__TEXT SHOWN__.

To model the sampled-data systems, we consider an ideal sampler that samples a physical signal \(r(t)\) every \(T\) seconds and generates a series of impulses with weights \(r(kT),\; \; k=0,1,\ldots .\)
Mathematically, the sampler output, \(r^{*} (t)\), represents multiplication of \(r(t)\) with an impulse train, given as:
\[r^{*} (t)=\sum _{k=0}^{\infty } r(kT)\delta (t-kT) \nonumber \]
By applying the Laplace transform to the sampled signal \(r^{*} (t)\), we obtain:
\[r^{*} (s)=\sum _{0}^{\infty } r(kT)e^{-skT} \nonumber \]
Since sampling time, \(T\), is constant, we can change the variable to: \(z=e^{sT}\), to represent the sampled signal as:
\[r(z)=\sum _{0}^{\infty } r(kT)z^{-k} \nonumber \]
where \(r(z)\) defines the \(z\)-transform of the sampled signal, \(r(kT)\).
7.1.2 The z-transform
The \(z\)-transform is the Laplace transform equivalent in the case of sampled-data systems. The domain of the \(z\)-transform includes real- or complex-valued number sequences.

__REQUIREMENT__. According to the passage on sampled-data systems, what kind of number sequences does the domain of the \(z\)-transform include?

__ENTRIES SUPPLIED__.
Relaxed structures: P4/nmm LiOH(001) on F-43m GaAs(100)

5 cells of LiOH(001) on 4 of GaAs(100), with [2-10] along [01-1]; the film is strained by +2.0% and +2.0% in the plane and −1.7% along its normal. The learned potential PET-MAD placed the film on the substrate, for up to three pairs of terminations. DFT then relaxed up to 6 Å on each side of the interface, with the rest of the substrate held and the rest of the film rigid, and the same atoms of each slab alone.

The interface (32 As, 32 Ga, 50 H, 50 Li and 50 O atoms), relaxed in r2SCAN+rVV10:
214
Lattice="0 7.9899 0 -7.9899 0 0 0 0 56" pbc="T T F"
Ga 0.001 -0.001 7.233
Ga -3.994 3.994 7.233
As -3.998 1.708 7.327
As -0.006 2.286 7.328
As -0.003 5.703 7.327
As -4.001 6.281 7.328
Ga -5.996 1.995 8.835
Ga -2.002 1.996 8.834
Ga -5.997 5.991 8.834
Ga -2.001 5.99 8.835
As -5.991 3.991 10.281
As -2 3.992 10.283
As -5.995 7.987 10.283
As -1.996 7.986 10.281
Ga -3.995 0 11.69
Ga 0 0 11.69
Ga -3.995 3.995 11.69
Ga 0 3.995 11.69
As -3.995 1.998 13.102
As 0 1.998 13.102
As -3.995 5.992 13.102
As 0 5.992 13.102
Ga -5.992 1.998 14.515
Ga -1.998 1.998 14.515
Ga -5.992 5.992 14.515
Ga -1.998 5.992 14.515
As -5.992 0 15.927
As -1.998 0 15.927
As -5.992 3.995 15.927
As -1.998 3.995 15.927
Ga -3.995 0 17.34
Ga 0 0 17.34
Ga -3.995 3.995 17.34
Ga 0 3.995 17.34
As -3.995 1.998 18.752
As 0 1.998 18.752
As -3.995 5.992 18.752
As 0 5.992 18.752
Ga -5.992 1.998 20.165
Ga -1.998 1.998 20.165
Ga -5.992 5.992 20.165
Ga -1.998 5.992 20.165
As -5.992 0 21.577
As -1.998 0 21.577
As -5.992 3.995 21.577
As -1.998 3.995 21.577
Ga -3.995 0.002 22.976
Ga -0.001 0.008 22.997
Ga -7.986 3.998 22.999
Ga -3.998 3.998 22.999
As -7.986 2.002 24.417
As -3.998 1.983 24.392
As -7.982 6.002 24.412
As -4.001 6.012 24.395
Ga -2.02 1.918 25.826
Ga -5.969 1.954 25.842
Ga -2.013 6.028 25.82
Ga -5.976 6.097 25.849
As -5.695 4.028 27.278
As -2.311 3.977 27.288
As -1.72 7.967 27.332
As -6.245 0.045 27.407
Ga -0.007 3.985 27.43
Ga -3.971 7.896 28.063
H -7.003 6.071 29.324
H -0.599 1.128 29.354
H -5.36 2.909 29.409
H -2.36 4.478 29.693
H -3.249 6.699 29.993
O -3.843 7.469 29.989
O -0.591 1.253 30.312
O -7.046 5.944 30.278
O -5.358 2.742 30.361
O -2.279 4.492 30.658
Li -2.145 0.39 31.014
Li -6.978 1.977 31.05
Li -6.231 4.354 31.006
Li -5.423 6.699 31.014
Li -7.77 7.602 30.983
Li -4.609 1.155 31.053
Li -1.413 2.795 31.129
Li -3.864 3.556 31.228
Li -0.591 5.235 31.16
O -6.148 0.329 31.846
O -3.024 1.866 31.905
O -7.797 3.581 31.969
O -4.715 5.19 32.034
Li -2.869 5.656 32.045
O -1.379 6.868 31.997
H -6.153 0.298 32.806
H -3.001 1.762 32.86
H -7.555 3.572 32.898
H -5.08 5.232 32.924
H -1.216 7.209 32.883
H -0.487 1.291 33.304
H -5.282 2.769 33.298
H -7.043 6.014 33.304
H -3.797 7.64 33.302
H -1.844 4.122 33.372
O -0.535 1.174 34.258
O -5.329 2.772 34.258
O -2.133 4.37 34.258
O -6.927 5.968 34.258
O -3.731 7.566 34.258
Li -2.134 0.374 35.072
Li -4.531 1.174 35.071
Li -6.928 1.972 35.072
Li -1.335 2.772 35.071
Li -3.732 3.57 35.072
Li -6.129 4.37 35.071
Li -0.536 5.168 35.072
Li -2.933 5.968 35.071
Li -5.33 6.766 35.072
Li -7.727 7.566 35.071
O -6.129 0.375 35.884
O -2.933 1.973 35.884
O -7.727 3.571 35.884
O -4.531 5.169 35.884
O -1.335 6.767 35.884
H -6.128 0.375 36.848
H -2.932 1.973 36.848
H -7.726 3.571 36.848
H -4.53 5.169 36.848
H -1.334 6.767 36.848
H -0.534 1.175 37.311
H -5.328 2.773 37.311
H -2.132 4.371 37.311
H -6.926 5.969 37.311
H -3.73 7.567 37.311
O -0.535 1.174 38.275
O -5.329 2.772 38.275
O -2.133 4.37 38.275
O -6.927 5.968 38.275
O -3.731 7.566 38.275
Li -2.134 0.374 39.089
Li -4.531 1.174 39.087
Li -6.928 1.972 39.089
Li -1.335 2.772 39.087
Li -3.732 3.57 39.089
Li -6.129 4.37 39.087
Li -0.536 5.168 39.089
Li -2.933 5.968 39.087
Li -5.33 6.766 39.089
Li -7.727 7.566 39.087
O -6.129 0.375 39.901
O -2.933 1.973 39.901
O -7.727 3.571 39.901
O -4.531 5.169 39.901
O -1.335 6.767 39.901
H -6.128 0.375 40.864
H -2.932 1.973 40.864
H -7.726 3.571 40.864
H -4.53 5.169 40.864
H -1.334 6.767 40.864
H -0.534 1.175 41.327
H -5.328 2.773 41.327
H -2.132 4.371 41.327
H -6.926 5.969 41.327
H -3.73 7.567 41.327
O -0.535 1.174 42.291
O -5.329 2.772 42.291
O -2.133 4.37 42.291
O -6.927 5.968 42.291
O -3.731 7.566 42.291
Li -2.134 0.374 43.105
Li -4.531 1.174 43.104
Li -6.928 1.972 43.105
Li -1.335 2.772 43.104
Li -3.732 3.57 43.105
Li -6.129 4.37 43.104
Li -0.536 5.168 43.105
Li -2.933 5.968 43.104
Li -5.33 6.766 43.105
Li -7.727 7.566 43.104
O -6.129 0.375 43.917
O -2.933 1.973 43.917
O -7.727 3.571 43.917
O -4.531 5.169 43.917
O -1.335 6.767 43.917
H -6.131 0.373 44.877
H -2.935 1.971 44.877
H -7.729 3.569 44.877
H -4.533 5.167 44.877
H -1.337 6.765 44.877
H -0.562 1.16 45.304
H -5.356 2.758 45.304
H -2.16 4.356 45.304
H -6.954 5.954 45.304
H -3.758 7.552 45.304
O -0.554 1.166 46.264
O -5.348 2.764 46.264
O -2.152 4.362 46.264
O -6.946 5.96 46.264
O -3.75 7.558 46.264
Li -2.155 0.366 47.078
Li -4.549 1.167 47.078
Li -6.949 1.964 47.078
Li -1.353 2.765 47.078
Li -3.753 3.562 47.078
Li -6.147 4.363 47.078
Li -0.557 5.16 47.078
Li -2.951 5.961 47.078
Li -5.351 6.758 47.078
Li -7.745 7.559 47.078
O -6.149 0.366 47.891
O -2.953 1.964 47.891
O -7.747 3.562 47.891
O -4.551 5.16 47.891
O -1.355 6.758 47.891
H -6.148 0.363 48.849
H -2.952 1.961 48.849
H -7.746 3.559 48.849
H -4.55 5.157 48.849
H -1.354 6.755 48.849

The strained slab of P4/nmm LiOH(001) alone (50 H, 50 Li and 50 O atoms), relaxed in r2SCAN+rVV10:
150
Lattice="0 7.9899 0 -7.9899 0 0 0 0 33.6" pbc="T T F"
H -0.538 1.191 7.033
H -5.323 2.784 7.032
H -2.128 4.385 7.033
H -6.924 5.984 7.034
H -3.729 7.585 7.034
O -0.533 1.195 7.991
O -5.325 2.792 7.989
O -2.128 4.39 7.991
O -6.924 5.988 7.991
O -3.728 7.587 7.991
Li -2.132 0.396 8.806
Li -4.528 1.195 8.805
Li -6.925 1.994 8.801
Li -1.331 2.793 8.805
Li -3.728 3.592 8.802
Li -6.124 4.39 8.8
Li -0.532 5.189 8.805
Li -2.928 5.988 8.799
Li -5.326 6.788 8.805
Li -7.724 7.586 8.801
O -6.124 0.397 9.614
O -2.927 1.995 9.616
O -7.719 3.592 9.615
O -4.523 5.19 9.614
O -1.329 6.787 9.615
H -6.139 0.39 10.574
H -2.942 1.989 10.576
H -7.729 3.583 10.575
H -4.535 5.181 10.574
H -1.341 6.782 10.575
H -0.54 1.194 11.017
H -5.335 2.79 11.018
H -2.138 4.39 11.017
H -6.932 5.986 11.017
H -3.735 7.582 11.018
O -0.531 1.197 11.977
O -5.325 2.795 11.977
O -2.129 4.393 11.977
O -6.923 5.991 11.977
O -3.727 7.589 11.977
Li -2.13 0.397 12.791
Li -4.527 1.197 12.79
Li -6.924 1.995 12.791
Li -1.331 2.795 12.79
Li -3.728 3.593 12.791
Li -6.125 4.393 12.79
Li -0.532 5.191 12.791
Li -2.929 5.991 12.79
Li -5.326 6.788 12.791
Li -7.723 7.589 12.79
O -6.125 0.398 13.603
O -2.929 1.996 13.603
O -7.723 3.594 13.603
O -4.527 5.192 13.603
O -1.331 6.79 13.603
H -6.125 0.398 14.567
H -2.929 1.996 14.567
H -7.722 3.594 14.567
H -4.527 5.192 14.567
H -1.331 6.79 14.567
H -0.53 1.198 15.03
H -5.324 2.796 15.03
H -2.128 4.394 15.03
H -6.922 5.992 15.03
H -3.726 7.59 15.03
O -0.531 1.197 15.994
O -5.325 2.795 15.994
O -2.129 4.393 15.994
O -6.923 5.991 15.994
O -3.727 7.589 15.994
Li -2.13 0.397 16.808
Li -4.527 1.197 16.806
Li -6.924 1.995 16.808
Li -1.331 2.795 16.806
Li -3.728 3.593 16.808
Li -6.125 4.393 16.806
Li -0.532 5.191 16.808
Li -2.929 5.991 16.806
Li -5.326 6.788 16.808
Li -7.723 7.589 16.806
O -6.125 0.398 17.62
O -2.929 1.996 17.62
O -7.723 3.594 17.62
O -4.527 5.192 17.62
O -1.331 6.79 17.62
H -6.125 0.398 18.584
H -2.929 1.996 18.584
H -7.722 3.594 18.584
H -4.527 5.192 18.584
H -1.331 6.79 18.584
H -0.53 1.198 19.046
H -5.324 2.796 19.046
H -2.128 4.394 19.046
H -6.922 5.992 19.046
H -3.726 7.59 19.046
O -0.531 1.197 20.01
O -5.325 2.795 20.01
O -2.129 4.393 20.01
O -6.923 5.991 20.01
O -3.727 7.589 20.01
Li -2.13 0.397 20.824
Li -4.527 1.197 20.823
Li -6.924 1.995 20.824
Li -1.331 2.795 20.823
Li -3.728 3.593 20.824
Li -6.125 4.393 20.823
Li -0.532 5.191 20.824
Li -2.929 5.991 20.823
Li -5.326 6.788 20.824
Li -7.723 7.589 20.823
O -6.125 0.398 21.636
O -2.929 1.996 21.636
O -7.723 3.594 21.636
O -4.527 5.192 21.636
O -1.331 6.79 21.636
H -6.127 0.396 22.596
H -2.931 1.994 22.596
H -7.725 3.592 22.596
H -4.529 5.19 22.596
H -1.333 6.788 22.596
H -0.558 1.183 23.023
H -5.352 2.781 23.023
H -2.156 4.379 23.023
H -6.95 5.977 23.023
H -3.754 7.575 23.023
O -0.55 1.189 23.983
O -5.344 2.787 23.983
O -2.148 4.385 23.983
O -6.942 5.983 23.983
O -3.746 7.581 23.983
Li -2.152 0.389 24.797
Li -4.546 1.19 24.797
Li -6.946 1.987 24.797
Li -1.35 2.788 24.797
Li -3.75 3.585 24.797
Li -6.144 4.386 24.797
Li -0.554 5.183 24.797
Li -2.948 5.984 24.797
Li -5.348 6.781 24.797
Li -7.742 7.582 24.797
O -6.145 0.389 25.61
O -2.949 1.987 25.61
O -7.743 3.585 25.61
O -4.547 5.183 25.61
O -1.351 6.781 25.61
H -6.144 0.386 26.568
H -2.948 1.984 26.568
H -7.742 3.582 26.568
H -4.546 5.18 26.568
H -1.35 6.778 26.568

The interface (32 As, 32 Ga, 50 H, 50 Li and 50 O atoms), relaxed in r2SCAN+rVV10:
214
Lattice="0 7.9899 0 -7.9899 0 0 0 0 60.48" pbc="T T F"
As -3.993 1.977 7.898
As -7.988 5.972 7.898
Ga -5.493 1.994 9.684
Ga -2.501 1.994 9.69
Ga -6.496 5.989 9.69
Ga -1.498 5.989 9.684
As -5.992 3.991 11.011
As -1.999 3.994 11.01
As -5.993 7.989 11.01
As -1.997 7.986 11.011
Ga 0 0.022 12.443
Ga -3.995 4.017 12.443
Ga -0.001 3.974 12.442
Ga -3.996 7.969 12.442
As -3.995 1.998 13.858
As 0 1.998 13.858
As -3.995 5.992 13.858
As 0 5.992 13.858
Ga -5.992 1.998 15.27
Ga -1.998 1.998 15.27
Ga -5.992 5.992 15.27
Ga -1.998 5.992 15.27
As -5.992 0 16.683
As -1.998 0 16.683
As -5.992 3.995 16.683
As -1.998 3.995 16.683
Ga -3.995 0 18.095
Ga 0 0 18.095
Ga -3.995 3.995 18.095
Ga 0 3.995 18.095
As -3.995 1.998 19.508
As 0 1.998 19.508
As -3.995 5.992 19.508
As 0 5.992 19.508
Ga -5.992 1.998 20.92
Ga -1.998 1.998 20.92
Ga -5.992 5.992 20.92
Ga -1.998 5.992 20.92
As -5.992 0 22.332
As -1.998 0 22.332
As -5.992 3.995 22.332
As -1.998 3.995 22.332
Ga -3.995 0 23.745
Ga 0 0 23.745
Ga -3.995 3.995 23.745
Ga 0 3.995 23.745
As -7.963 1.996 25.175
As -3.987 1.997 25.157
As -4.023 5.994 25.176
As -0.007 5.993 25.157
Ga -5.95 1.995 26.612
Ga -1.996 1.994 26.568
Ga -6.036 5.996 26.615
Ga -1.999 5.997 26.566
As -1.997 -0.001 27.994
As -1.995 3.996 27.979
As -5.993 0.002 28.079
As -5.992 3.994 28.069
Ga -0.042 0.522 29.379
Ga -0.042 3.487 29.366
Ga -3.95 4.504 29.362
Ga -3.954 7.468 29.377
As -0.488 2.013 31.116
As -3.529 5.977 31.119
H -3.624 3.123 33.011
H -0.35 4.725 33.012
H -1.993 7.917 32.993
H -6.719 1.515 33.072
H -5.266 6.331 33.08
O -6.769 1.512 34.031
O -3.602 3.129 33.97
O -0.383 4.715 33.97
O -5.209 6.329 34.039
O -1.994 7.918 33.953
Li -0.397 0.722 34.795
Li -2.79 1.529 34.769
Li -5.18 2.325 34.83
Li -7.578 3.118 34.803
Li -1.992 3.922 34.766
Li -4.397 4.724 34.806
Li -6.797 5.518 34.838
Li -1.197 6.316 34.767
Li -3.59 7.122 34.798
Li -5.989 7.917 34.867
O -4.361 0.733 35.637
O -1.202 2.327 35.599
O -5.988 3.92 35.642
O -2.782 5.518 35.6
O -7.617 7.114 35.637
H -4.329 0.738 36.598
H -1.22 2.326 36.56
H -5.989 3.913 36.603
H -2.764 5.514 36.561
H -7.657 7.106 36.598
H -6.788 1.504 37.106
H -3.592 3.106 37.106
H -0.393 4.696 37.106
H -5.189 6.297 37.106
H -1.994 7.897 37.105
O -6.785 1.506 38.067
O -3.589 3.104 38.067
O -0.394 4.702 38.067
O -5.187 6.3 38.067
O -1.991 7.898 38.067
Li -0.395 0.706 38.881
Li -2.792 1.506 38.88
Li -5.188 2.304 38.881
Li -7.586 3.104 38.88
Li -1.993 3.902 38.881
Li -4.39 4.702 38.88
Li -6.786 5.5 38.881
Li -1.194 6.3 38.88
Li -3.59 7.098 38.881
Li -5.988 7.898 38.88
O -4.389 0.707 39.693
O -1.193 2.305 39.693
O -5.987 3.903 39.693
O -2.791 5.501 39.693
O -7.585 7.099 39.693
H -4.389 0.707 40.657
H -1.193 2.305 40.657
H -5.987 3.903 40.657
H -2.791 5.501 40.657
H -7.585 7.099 40.657
H -6.785 1.507 41.119
H -3.589 3.105 41.119
H -0.393 4.703 41.119
H -5.187 6.301 41.119
H -1.991 7.899 41.119
O -6.785 1.506 42.083
O -3.589 3.104 42.083
O -0.394 4.702 42.083
O -5.187 6.3 42.083
O -1.991 7.898 42.083
Li -0.395 0.706 42.897
Li -2.792 1.506 42.896
Li -5.188 2.304 42.897
Li -7.586 3.104 42.896
Li -1.993 3.902 42.897
Li -4.39 4.702 42.896
Li -6.786 5.5 42.897
Li -1.194 6.3 42.896
Li -3.59 7.098 42.897
Li -5.988 7.898 42.896
O -4.389 0.707 43.709
O -1.193 2.305 43.709
O -5.987 3.903 43.709
O -2.791 5.501 43.709
O -7.585 7.099 43.709
H -4.389 0.707 44.673
H -1.193 2.305 44.673
H -5.987 3.903 44.673
H -2.791 5.501 44.673
H -7.585 7.099 44.673
H -6.785 1.507 45.136
H -3.589 3.105 45.136
H -0.393 4.703 45.136
H -5.187 6.301 45.136
H -1.991 7.899 45.136
O -6.785 1.506 46.1
O -3.589 3.104 46.1
O -0.394 4.702 46.1
O -5.187 6.3 46.1
O -1.991 7.898 46.1
Li -0.395 0.706 46.914
Li -2.792 1.506 46.913
Li -5.188 2.304 46.914
Li -7.586 3.104 46.913
Li -1.993 3.902 46.914
Li -4.39 4.702 46.913
Li -6.786 5.5 46.914
Li -1.194 6.3 46.913
Li -3.59 7.098 46.914
Li -5.988 7.898 46.913
O -4.389 0.707 47.726
O -1.193 2.305 47.726
O -5.987 3.903 47.726
O -2.791 5.501 47.726
O -7.585 7.099 47.726
H -4.391 0.705 48.685
H -1.196 2.303 48.685
H -5.989 3.901 48.685
H -2.794 5.499 48.685
H -7.587 7.097 48.685
H -6.813 1.493 49.113
H -3.617 3.091 49.113
H -0.421 4.688 49.113
H -5.215 6.286 49.113
H -2.019 7.884 49.113
O -6.805 1.498 50.073
O -3.609 3.096 50.073
O -0.413 4.694 50.073
O -5.207 6.292 50.073
O -2.011 7.89 50.073
Li -0.416 0.698 50.887
Li -2.81 1.499 50.887
Li -5.21 2.296 50.887
Li -7.604 3.097 50.887
Li -2.014 3.894 50.887
Li -4.408 4.695 50.887
Li -6.808 5.492 50.887
Li -1.212 6.293 50.887
Li -3.612 7.09 50.887
Li -6.006 7.891 50.887
O -4.41 0.698 51.7
O -1.214 2.296 51.7
O -6.008 3.894 51.7
O -2.812 5.492 51.7
O -7.606 7.09 51.7
H -4.409 0.695 52.657
H -1.213 2.293 52.657
H -6.007 3.891 52.657
H -2.811 5.489 52.657
H -7.605 7.087 52.657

__SOLUTION FOR THIS TASK__. Real- or complex-valued number sequences.